Key-Based Compaction Strategies

Effective Key Design Patterns:

public class CompactionKeyStrategies {

    // Pattern 1: Entity state management
    void entityStateKeys() {
        // Key: user_id
        // Value: Complete user state (JSON/Avro)
        // Result: Latest state per user maintained

        String key = "user_123";
        UserState value = UserState.builder()
            .userId("user_123")
            .email("user@example.com")
            .lastLogin(Instant.now())
            .build();
    }

    // Pattern 2: Configuration management
    void configurationKeys() {
        // Key: config_category:setting_name
        // Value: Setting value
        // Result: Latest config per setting

        String key = "database:connection_timeout";
        String value = "30000";
    }

    // Pattern 3: State machine events (anti-pattern)

━━━━━━━━━━━━━━━━━━━━

> **Instructions to follow**: In the passage on key-based compaction strategies, what string is assigned to the key in the configuration management pattern?

━━━━━━━━━━━━━━━━━━━━

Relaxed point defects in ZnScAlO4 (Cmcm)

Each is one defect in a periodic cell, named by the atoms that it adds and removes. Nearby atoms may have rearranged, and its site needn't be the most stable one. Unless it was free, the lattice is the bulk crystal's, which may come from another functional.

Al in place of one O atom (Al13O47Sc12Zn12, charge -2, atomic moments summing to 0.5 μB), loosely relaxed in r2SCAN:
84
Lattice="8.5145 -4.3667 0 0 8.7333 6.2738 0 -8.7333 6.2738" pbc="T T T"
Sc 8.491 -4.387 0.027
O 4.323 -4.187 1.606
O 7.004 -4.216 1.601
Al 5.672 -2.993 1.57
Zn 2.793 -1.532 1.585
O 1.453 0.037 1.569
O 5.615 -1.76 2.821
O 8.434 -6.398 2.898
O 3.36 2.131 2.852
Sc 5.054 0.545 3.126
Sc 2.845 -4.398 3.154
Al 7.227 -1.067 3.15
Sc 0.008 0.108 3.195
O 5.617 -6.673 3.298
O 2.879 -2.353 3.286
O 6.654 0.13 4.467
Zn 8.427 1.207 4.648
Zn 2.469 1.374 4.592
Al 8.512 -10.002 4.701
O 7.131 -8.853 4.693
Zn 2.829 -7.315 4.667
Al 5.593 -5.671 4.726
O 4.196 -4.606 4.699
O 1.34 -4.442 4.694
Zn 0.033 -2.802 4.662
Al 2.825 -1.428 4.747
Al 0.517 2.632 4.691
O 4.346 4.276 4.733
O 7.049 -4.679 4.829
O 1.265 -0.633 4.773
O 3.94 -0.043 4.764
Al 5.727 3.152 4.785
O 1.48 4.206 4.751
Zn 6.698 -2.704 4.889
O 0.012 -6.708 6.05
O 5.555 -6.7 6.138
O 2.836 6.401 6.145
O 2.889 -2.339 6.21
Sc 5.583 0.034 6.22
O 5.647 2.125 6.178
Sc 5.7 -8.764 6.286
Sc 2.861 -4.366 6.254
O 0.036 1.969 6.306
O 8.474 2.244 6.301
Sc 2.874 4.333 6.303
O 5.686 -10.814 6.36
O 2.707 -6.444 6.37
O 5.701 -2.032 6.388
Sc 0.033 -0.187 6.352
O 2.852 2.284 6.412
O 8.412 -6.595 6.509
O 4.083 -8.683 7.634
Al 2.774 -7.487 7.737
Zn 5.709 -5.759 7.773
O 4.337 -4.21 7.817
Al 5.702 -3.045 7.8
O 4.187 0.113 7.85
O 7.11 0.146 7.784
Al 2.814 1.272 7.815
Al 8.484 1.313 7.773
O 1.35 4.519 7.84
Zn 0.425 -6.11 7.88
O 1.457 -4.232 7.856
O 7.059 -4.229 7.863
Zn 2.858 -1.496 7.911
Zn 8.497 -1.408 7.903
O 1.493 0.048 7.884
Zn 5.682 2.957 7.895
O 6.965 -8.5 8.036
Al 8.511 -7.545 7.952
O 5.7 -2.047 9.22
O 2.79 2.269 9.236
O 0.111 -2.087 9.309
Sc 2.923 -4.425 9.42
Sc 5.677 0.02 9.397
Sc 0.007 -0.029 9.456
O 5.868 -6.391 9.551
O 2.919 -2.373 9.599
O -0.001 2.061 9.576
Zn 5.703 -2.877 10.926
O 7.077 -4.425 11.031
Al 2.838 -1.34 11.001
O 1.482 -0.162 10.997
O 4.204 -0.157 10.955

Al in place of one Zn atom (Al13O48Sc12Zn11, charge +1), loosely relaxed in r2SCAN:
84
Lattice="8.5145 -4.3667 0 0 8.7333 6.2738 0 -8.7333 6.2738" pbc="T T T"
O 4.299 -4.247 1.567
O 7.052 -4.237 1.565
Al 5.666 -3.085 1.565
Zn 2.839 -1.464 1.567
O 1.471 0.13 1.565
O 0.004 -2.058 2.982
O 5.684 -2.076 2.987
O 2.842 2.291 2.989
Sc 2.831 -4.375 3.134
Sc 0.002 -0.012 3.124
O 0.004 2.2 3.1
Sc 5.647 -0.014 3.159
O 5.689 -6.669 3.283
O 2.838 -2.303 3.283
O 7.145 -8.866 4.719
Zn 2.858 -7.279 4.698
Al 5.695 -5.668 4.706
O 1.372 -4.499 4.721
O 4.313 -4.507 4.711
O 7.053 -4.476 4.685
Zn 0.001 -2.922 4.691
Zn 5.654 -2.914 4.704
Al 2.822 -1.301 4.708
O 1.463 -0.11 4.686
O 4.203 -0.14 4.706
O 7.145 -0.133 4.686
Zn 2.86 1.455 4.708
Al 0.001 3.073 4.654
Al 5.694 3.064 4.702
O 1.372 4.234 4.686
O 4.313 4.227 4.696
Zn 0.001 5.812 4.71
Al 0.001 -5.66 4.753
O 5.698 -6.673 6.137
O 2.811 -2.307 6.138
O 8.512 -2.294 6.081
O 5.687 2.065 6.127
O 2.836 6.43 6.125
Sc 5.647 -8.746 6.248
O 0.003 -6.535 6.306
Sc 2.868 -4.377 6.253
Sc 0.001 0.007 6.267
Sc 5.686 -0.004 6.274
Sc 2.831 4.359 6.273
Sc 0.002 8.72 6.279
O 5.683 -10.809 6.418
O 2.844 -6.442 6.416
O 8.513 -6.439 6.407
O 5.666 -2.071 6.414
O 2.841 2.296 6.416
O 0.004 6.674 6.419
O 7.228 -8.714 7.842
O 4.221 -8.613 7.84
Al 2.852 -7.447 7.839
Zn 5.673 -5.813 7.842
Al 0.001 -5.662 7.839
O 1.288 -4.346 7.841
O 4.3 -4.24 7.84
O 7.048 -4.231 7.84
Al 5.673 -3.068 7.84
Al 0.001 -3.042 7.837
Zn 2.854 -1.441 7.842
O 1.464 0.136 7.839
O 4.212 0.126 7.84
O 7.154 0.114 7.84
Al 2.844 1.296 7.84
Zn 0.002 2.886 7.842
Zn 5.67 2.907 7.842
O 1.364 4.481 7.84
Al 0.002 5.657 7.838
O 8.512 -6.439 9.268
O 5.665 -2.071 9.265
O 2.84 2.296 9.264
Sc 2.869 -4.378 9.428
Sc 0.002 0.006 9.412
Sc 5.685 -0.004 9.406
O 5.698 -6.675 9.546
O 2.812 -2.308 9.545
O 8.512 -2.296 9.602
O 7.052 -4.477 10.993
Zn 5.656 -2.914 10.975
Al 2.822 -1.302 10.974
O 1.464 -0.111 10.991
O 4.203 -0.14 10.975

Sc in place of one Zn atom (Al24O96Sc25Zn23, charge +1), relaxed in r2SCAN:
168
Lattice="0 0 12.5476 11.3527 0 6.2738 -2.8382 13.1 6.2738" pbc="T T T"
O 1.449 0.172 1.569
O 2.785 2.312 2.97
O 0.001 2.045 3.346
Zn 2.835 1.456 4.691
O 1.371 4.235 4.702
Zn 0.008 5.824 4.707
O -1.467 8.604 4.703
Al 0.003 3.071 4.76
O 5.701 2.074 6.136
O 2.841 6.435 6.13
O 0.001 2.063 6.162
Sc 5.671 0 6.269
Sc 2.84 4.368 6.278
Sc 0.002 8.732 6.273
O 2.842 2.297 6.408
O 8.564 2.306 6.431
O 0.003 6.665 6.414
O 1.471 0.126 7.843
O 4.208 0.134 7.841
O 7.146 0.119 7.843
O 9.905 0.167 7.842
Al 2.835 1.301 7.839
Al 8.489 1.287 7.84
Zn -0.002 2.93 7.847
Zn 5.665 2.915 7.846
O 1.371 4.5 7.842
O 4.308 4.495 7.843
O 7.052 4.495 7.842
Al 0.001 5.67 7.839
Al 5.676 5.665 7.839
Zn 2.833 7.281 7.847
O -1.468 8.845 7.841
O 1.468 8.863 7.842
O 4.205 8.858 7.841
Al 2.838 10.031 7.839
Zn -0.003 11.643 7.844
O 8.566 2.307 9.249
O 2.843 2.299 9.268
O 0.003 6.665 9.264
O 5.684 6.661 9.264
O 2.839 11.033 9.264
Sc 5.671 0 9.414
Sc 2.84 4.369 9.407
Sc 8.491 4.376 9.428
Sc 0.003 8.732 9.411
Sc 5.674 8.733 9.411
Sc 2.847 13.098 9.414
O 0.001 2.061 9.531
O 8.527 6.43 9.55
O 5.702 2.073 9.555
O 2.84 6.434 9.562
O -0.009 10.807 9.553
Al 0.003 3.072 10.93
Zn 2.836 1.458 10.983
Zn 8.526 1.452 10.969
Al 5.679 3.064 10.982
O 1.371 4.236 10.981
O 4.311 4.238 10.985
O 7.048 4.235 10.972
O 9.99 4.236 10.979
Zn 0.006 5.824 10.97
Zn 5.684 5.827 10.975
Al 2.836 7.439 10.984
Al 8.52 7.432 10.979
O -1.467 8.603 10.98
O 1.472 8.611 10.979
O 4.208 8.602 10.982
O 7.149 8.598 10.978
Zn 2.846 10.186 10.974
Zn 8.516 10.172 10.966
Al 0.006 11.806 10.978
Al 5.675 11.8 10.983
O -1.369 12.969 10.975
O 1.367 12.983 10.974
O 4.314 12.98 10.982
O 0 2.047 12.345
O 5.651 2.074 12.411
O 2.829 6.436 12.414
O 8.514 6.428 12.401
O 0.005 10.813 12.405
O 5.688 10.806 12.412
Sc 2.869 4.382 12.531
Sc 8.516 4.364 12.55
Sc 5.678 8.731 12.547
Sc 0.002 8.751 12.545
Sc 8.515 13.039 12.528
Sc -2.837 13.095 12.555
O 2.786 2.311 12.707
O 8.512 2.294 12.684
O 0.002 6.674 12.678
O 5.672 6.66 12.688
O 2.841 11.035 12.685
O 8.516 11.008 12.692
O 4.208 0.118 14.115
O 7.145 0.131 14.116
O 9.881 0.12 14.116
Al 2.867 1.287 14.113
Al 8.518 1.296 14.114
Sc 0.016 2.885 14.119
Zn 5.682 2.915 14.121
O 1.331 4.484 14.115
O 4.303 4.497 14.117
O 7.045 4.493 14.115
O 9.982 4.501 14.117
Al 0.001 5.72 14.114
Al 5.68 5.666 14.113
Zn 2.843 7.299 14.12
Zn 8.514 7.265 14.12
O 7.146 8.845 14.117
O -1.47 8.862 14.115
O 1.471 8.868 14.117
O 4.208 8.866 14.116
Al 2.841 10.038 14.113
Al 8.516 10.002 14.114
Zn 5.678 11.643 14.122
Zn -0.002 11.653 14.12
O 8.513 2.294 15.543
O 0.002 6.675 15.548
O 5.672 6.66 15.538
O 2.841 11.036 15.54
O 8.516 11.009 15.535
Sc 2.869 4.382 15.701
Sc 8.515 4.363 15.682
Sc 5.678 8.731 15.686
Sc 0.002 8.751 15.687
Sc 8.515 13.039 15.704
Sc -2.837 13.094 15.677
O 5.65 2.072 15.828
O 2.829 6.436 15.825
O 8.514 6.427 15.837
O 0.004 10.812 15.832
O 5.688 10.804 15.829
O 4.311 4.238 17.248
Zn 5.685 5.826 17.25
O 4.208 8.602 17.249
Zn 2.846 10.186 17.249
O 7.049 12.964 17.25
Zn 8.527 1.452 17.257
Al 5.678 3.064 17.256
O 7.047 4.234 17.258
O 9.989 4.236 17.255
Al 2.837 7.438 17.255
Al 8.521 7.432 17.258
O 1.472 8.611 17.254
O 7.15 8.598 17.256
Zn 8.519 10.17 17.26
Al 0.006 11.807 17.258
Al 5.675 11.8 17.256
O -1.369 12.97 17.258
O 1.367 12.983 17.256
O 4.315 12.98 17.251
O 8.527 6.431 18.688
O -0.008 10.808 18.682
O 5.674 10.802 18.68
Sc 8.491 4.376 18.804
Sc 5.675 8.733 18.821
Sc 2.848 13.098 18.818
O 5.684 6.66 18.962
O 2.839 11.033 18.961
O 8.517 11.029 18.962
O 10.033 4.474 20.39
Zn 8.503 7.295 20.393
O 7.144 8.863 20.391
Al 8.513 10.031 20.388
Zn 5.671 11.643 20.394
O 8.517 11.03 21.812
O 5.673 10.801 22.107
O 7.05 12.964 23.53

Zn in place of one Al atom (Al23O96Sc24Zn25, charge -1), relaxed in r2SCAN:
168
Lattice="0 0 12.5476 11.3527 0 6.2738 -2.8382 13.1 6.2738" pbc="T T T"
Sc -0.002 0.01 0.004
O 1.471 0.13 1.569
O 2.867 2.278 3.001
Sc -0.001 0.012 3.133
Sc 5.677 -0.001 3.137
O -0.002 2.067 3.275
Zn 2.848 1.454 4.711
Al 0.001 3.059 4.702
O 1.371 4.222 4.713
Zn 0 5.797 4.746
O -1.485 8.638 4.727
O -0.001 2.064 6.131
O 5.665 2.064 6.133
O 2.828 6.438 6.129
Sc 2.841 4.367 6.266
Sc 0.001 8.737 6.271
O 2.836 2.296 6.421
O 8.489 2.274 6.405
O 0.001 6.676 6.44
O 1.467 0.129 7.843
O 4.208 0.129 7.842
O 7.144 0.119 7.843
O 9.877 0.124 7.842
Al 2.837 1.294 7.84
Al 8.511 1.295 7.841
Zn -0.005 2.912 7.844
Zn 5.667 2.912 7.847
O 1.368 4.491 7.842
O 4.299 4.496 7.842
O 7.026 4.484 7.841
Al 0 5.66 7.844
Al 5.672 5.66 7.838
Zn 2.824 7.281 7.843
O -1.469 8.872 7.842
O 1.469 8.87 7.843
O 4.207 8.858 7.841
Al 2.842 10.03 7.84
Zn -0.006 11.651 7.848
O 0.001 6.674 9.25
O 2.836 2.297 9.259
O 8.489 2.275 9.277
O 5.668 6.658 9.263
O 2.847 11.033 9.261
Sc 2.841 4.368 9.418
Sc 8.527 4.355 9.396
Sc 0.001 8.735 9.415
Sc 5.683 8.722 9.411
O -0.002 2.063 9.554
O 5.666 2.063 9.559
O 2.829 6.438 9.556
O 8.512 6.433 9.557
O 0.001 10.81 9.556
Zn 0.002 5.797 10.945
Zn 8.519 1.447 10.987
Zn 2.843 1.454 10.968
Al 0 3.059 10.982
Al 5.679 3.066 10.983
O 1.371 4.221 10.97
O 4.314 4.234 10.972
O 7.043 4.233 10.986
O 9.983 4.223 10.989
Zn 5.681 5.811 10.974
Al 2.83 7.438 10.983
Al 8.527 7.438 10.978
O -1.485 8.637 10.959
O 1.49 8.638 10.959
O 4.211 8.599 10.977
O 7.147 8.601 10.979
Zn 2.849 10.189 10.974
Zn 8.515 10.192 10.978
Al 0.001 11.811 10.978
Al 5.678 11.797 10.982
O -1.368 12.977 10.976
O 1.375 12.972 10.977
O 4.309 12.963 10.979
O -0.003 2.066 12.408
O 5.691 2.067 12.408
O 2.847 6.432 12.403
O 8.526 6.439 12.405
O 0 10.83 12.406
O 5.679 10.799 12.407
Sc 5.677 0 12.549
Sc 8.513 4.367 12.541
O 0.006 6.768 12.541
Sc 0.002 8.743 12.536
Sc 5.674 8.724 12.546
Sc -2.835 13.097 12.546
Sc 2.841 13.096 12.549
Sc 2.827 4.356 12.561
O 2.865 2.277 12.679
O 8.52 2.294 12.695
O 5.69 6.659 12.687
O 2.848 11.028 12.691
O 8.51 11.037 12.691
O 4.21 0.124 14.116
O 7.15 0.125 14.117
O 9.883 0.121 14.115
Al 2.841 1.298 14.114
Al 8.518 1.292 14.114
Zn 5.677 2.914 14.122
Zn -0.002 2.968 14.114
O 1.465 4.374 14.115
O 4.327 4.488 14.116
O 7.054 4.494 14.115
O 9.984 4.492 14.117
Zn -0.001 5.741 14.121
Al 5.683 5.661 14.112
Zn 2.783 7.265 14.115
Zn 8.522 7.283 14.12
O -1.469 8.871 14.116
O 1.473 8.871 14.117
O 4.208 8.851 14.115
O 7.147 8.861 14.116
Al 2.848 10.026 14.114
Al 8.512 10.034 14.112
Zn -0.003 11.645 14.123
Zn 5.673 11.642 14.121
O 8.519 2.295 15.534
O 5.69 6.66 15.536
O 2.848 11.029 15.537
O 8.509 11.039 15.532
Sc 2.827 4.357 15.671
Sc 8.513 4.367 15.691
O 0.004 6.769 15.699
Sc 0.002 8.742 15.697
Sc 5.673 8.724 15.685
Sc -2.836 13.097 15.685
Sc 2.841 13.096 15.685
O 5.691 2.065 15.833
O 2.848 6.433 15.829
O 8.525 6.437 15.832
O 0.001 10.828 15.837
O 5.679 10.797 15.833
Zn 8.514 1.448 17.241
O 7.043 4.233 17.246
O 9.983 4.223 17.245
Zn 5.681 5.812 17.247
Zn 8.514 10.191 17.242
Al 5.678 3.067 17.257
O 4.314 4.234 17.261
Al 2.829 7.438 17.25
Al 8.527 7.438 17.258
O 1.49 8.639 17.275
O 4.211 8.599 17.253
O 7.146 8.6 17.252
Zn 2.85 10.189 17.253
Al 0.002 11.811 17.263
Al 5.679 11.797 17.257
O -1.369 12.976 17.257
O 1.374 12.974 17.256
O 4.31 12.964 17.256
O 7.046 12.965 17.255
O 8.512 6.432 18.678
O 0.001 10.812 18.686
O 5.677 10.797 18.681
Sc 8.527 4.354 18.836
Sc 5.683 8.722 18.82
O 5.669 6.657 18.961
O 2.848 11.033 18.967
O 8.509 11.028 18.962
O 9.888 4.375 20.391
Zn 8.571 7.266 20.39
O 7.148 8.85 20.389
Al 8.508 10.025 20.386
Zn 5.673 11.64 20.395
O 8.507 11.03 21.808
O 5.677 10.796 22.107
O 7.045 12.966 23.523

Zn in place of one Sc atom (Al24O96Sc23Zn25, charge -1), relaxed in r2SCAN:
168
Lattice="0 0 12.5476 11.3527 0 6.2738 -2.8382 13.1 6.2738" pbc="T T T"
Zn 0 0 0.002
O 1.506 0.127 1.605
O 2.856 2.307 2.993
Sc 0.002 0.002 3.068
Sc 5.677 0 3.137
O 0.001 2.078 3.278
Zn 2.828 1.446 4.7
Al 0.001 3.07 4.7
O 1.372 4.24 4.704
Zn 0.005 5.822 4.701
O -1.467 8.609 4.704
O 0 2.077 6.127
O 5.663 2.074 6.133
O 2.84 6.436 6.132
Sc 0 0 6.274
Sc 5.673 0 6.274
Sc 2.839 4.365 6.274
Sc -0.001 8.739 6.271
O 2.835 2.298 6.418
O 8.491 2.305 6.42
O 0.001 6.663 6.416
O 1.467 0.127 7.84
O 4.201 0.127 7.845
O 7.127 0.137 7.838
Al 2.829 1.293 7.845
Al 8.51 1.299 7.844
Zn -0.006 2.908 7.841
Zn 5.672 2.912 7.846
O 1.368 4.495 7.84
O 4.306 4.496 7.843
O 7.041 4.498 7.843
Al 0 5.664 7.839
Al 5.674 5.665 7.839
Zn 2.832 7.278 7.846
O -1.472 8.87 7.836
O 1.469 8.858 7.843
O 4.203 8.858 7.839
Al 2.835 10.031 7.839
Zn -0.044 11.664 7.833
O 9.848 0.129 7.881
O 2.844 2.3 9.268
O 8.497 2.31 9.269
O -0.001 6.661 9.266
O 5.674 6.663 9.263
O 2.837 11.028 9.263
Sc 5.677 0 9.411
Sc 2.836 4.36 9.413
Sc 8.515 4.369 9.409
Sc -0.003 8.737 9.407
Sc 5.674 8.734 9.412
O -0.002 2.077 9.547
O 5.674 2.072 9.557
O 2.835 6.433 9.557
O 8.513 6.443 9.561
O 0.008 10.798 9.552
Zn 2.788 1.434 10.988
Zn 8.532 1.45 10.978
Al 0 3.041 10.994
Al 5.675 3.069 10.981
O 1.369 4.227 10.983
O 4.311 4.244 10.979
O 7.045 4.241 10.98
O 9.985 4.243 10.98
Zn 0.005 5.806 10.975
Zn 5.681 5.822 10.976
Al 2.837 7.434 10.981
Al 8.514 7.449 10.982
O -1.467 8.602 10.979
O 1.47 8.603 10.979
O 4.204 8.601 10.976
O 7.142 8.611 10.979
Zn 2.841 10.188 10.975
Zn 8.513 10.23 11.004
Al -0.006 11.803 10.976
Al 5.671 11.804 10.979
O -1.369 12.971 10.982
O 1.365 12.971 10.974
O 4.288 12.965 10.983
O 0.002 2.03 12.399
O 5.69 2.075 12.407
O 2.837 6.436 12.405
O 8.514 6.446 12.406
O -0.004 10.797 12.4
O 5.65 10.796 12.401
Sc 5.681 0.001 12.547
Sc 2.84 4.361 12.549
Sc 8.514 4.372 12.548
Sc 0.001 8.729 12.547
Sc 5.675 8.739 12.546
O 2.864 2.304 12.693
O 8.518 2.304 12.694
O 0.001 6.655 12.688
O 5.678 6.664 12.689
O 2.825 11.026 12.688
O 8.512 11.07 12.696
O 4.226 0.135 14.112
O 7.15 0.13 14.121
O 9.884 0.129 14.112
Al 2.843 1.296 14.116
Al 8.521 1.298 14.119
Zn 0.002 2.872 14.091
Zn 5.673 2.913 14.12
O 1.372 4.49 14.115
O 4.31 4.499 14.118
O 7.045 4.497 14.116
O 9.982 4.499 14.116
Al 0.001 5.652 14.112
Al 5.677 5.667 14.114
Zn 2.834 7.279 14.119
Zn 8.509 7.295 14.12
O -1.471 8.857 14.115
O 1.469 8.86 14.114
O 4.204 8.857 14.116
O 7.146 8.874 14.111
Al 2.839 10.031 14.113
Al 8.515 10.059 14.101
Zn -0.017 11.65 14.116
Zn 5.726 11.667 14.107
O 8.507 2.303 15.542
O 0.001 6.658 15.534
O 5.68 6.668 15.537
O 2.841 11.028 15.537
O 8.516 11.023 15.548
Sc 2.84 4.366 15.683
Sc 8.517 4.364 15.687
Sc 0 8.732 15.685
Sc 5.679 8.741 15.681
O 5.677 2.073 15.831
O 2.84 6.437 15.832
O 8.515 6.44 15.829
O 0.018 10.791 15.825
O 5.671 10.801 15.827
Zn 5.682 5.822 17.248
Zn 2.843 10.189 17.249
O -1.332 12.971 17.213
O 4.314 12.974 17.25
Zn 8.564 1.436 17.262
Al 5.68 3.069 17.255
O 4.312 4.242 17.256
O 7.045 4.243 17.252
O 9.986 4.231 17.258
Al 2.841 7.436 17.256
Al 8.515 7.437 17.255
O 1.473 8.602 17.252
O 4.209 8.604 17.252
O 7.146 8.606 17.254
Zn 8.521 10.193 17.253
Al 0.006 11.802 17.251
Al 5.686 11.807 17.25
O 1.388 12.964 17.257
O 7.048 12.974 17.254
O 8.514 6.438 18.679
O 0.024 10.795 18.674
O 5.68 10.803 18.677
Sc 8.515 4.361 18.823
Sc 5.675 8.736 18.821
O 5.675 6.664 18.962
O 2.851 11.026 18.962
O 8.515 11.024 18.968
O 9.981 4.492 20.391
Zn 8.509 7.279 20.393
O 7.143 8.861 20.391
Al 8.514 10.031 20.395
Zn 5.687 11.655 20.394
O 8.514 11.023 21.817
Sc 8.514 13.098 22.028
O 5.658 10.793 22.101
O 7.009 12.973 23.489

━━━━━━━━━━━━━━━━━━━━

> **Your solution**: "database:connection_timeout"